- Directions: If a line of the data below holds the string "type", copy it.

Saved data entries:
....................

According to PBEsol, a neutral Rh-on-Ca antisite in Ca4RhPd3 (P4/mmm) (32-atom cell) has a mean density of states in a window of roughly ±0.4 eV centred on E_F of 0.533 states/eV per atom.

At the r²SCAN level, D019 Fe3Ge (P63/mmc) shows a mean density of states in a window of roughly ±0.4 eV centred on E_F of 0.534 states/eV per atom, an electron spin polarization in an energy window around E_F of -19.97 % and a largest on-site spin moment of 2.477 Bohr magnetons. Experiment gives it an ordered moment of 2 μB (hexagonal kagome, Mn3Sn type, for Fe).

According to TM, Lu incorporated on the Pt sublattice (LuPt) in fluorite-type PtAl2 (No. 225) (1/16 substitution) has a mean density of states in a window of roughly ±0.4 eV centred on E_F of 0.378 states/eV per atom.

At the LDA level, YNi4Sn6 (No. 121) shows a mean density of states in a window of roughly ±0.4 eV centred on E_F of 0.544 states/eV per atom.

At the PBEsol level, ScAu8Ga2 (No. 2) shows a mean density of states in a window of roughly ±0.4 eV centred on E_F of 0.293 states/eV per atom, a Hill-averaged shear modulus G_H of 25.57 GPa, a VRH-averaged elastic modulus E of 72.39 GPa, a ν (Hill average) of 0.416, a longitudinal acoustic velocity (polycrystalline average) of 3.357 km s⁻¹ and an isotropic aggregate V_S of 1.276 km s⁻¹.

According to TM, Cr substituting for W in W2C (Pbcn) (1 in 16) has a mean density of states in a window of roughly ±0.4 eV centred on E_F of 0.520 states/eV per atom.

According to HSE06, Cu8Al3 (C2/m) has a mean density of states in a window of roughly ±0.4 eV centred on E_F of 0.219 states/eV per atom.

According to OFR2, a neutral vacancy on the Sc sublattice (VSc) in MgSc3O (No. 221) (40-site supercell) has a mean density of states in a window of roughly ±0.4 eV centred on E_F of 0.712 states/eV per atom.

....................

- Solution for this problem:
At the r²SCAN level, D019 Fe3Ge (P63/mmc) shows a mean density of states in a window of roughly ±0.4 eV centred on E_F of 0.534 states/eV per atom, an electron spin polarization in an energy window around E_F of -19.97 % and a largest on-site spin moment of 2.477 Bohr magnetons. Experiment gives it an ordered moment of 2 μB (hexagonal kagome, Mn3Sn type, for Fe).
According to TM, Lu incorporated on the Pt sublattice (LuPt) in fluorite-type PtAl2 (No. 225) (1/16 substitution) has a mean density of states in a window of roughly ±0.4 eV centred on E_F of 0.378 states/eV per atom.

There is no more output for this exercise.